On Thursday, California Gov. Gavin Newsom declared November 2020 Native American Heritage Month. Coincidentally, this month UC Berkeley finally unnamed Barrows Hall and LeConte Hall after years of advocacy. Both the heritage month and unnaming represent small steps forward in fully acknowledging Indigenous communities and their harrowing relationships with the campus and American society. But if these simply symbolic steps took so long to implement, how much time will it take for California to take real action?
The United States, California and UC Berkeley all have long histories of treating Indigenous nations with disrespect. On campus, this is exemplified by the lagging repatriation of Indigenous artifacts and human remains at the Phoebe A. Hearst Museum of Anthropology. For tribes that are not federally recognized, it is almost impossible to reclaim sacred objects and artifacts; UC Berkeley in particular has made it extremely difficult for tribes seeking repatriation.
A new bill, AB 275, presents a possibility for tribes to request repatriation from bodies that receive state funding, including the UC system. But the state and UC Berkeley must own up to their historical wrongs and approach issues such as repatriation proactively by heeding modern Indigenous activists and calls for change.
The UC Office of the President has noted that it is shaping a more accessible repatriation policy in conjunction with Indigenous tribes. But to speed repatriation efforts, UC Berkeley should go beyond waiting for tribes to approach the campus and instead utilize university and museum resources to uncover which artifacts belong to which tribes. Marginalized communities should not have to do the bulk of the work in recovering what is rightfully theirs.
Furthermore, UC Berkeley cannot stop at unnaming Barrows and LeConte. Kroeber Hall must also be unnamed to end the honoring of Alfred Kroeber, an anthropologist who studied Indigenous Californians using a starkly racist ideology — to the point of penning up an Indigenous man named Ishi and studying him until his death.
Native students have called for the building’s unnaming, and administrators must listen. In addition to unnaming, renaming processes must be accelerated — we don’t want another five-year wait. The committee should also seek out and directly involve Indigenous students, local tribes and activists to ensure that this awful history is no longer glorified.
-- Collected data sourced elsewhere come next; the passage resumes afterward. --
Relaxed structures from a DFT study of CH3C(CH3)OH adsorbed on Ir(111)

They can include metastable forms and reference structures, such as a clean host or a free molecule. Learned potentials proposed many of the starting structures, and made any amorphous part.

A slab (C3H7Ir96O), relaxed in rev-vdW-DF2 with the first 64 atoms held:
107
Lattice="10.9144 0 0 -5.4572 9.4522 0 0 0 30" pbc="T T F"
Ir 1.364 0.788 6
Ir 4.093 0.788 6
Ir 6.822 0.788 6
Ir 9.55 0.788 6
Ir 0 3.151 6
Ir 2.729 3.151 6
Ir 5.457 3.151 6
Ir 8.186 3.151 6
Ir -1.364 5.514 6
Ir 1.364 5.514 6
Ir 4.093 5.514 6
Ir 6.822 5.514 6
Ir -2.729 7.877 6
Ir 0 7.877 6
Ir 2.729 7.877 6
Ir 5.457 7.877 6
Ir 0 0 8.228
Ir 2.729 0 8.228
Ir 5.457 0 8.228
Ir 8.186 0 8.228
Ir -1.364 2.363 8.228
Ir 1.364 2.363 8.228
Ir 4.093 2.363 8.228
Ir 6.822 2.363 8.228
Ir -2.729 4.726 8.228
Ir 0 4.726 8.228
Ir 2.729 4.726 8.228
Ir 5.457 4.726 8.228
Ir -4.093 7.089 8.228
Ir -1.364 7.089 8.228
Ir 1.364 7.089 8.228
Ir 4.093 7.089 8.228
Ir 0 1.575 10.456
Ir 2.729 1.575 10.456
Ir 5.457 1.575 10.456
Ir 8.186 1.575 10.456
Ir -1.364 3.938 10.456
Ir 1.364 3.938 10.456
Ir 4.093 3.938 10.456
Ir 6.822 3.938 10.456
Ir -2.729 6.301 10.456
Ir 0 6.301 10.456
Ir 2.729 6.301 10.456
Ir 5.457 6.301 10.456
Ir -4.093 8.665 10.456
Ir -1.364 8.665 10.456
Ir 1.364 8.665 10.456
Ir 4.093 8.665 10.456
Ir 1.364 0.788 12.684
Ir 4.093 0.788 12.684
Ir 6.822 0.788 12.684
Ir 9.55 0.788 12.684
Ir 0 3.151 12.684
Ir 2.729 3.151 12.684
Ir 5.457 3.151 12.684
Ir 8.186 3.151 12.684
Ir -1.364 5.514 12.684
Ir 1.364 5.514 12.684
Ir 4.093 5.514 12.684
Ir 6.822 5.514 12.684
Ir -2.729 7.877 12.684
Ir 0 7.877 12.684
Ir 2.729 7.877 12.684
Ir 5.457 7.877 12.684
Ir -1.354 2.366 14.899
Ir 1.369 2.362 14.889
Ir 4.096 2.361 14.895
Ir 6.83 2.363 14.897
Ir -2.716 4.727 14.901
Ir 0.01 4.742 14.914
Ir 2.729 4.734 14.909
Ir 5.46 4.724 14.902
Ir -4.086 7.084 14.907
Ir -1.348 7.08 14.912
Ir 1.356 7.083 14.909
Ir 4.076 7.072 14.942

UC Berkeley’s Ohlone land acknowledgment reminds the campus community that our university only exists because of the expropriation of Indigenous land. Our outright vicious history with tribes cannot be mitigated with just a land acknowledgment, just a heritage month, just the unnaming of two lecture halls. We must view these symbolic steps as cataclysmic points in improving relationships with Indigenous communities. Next, symbolism must become action.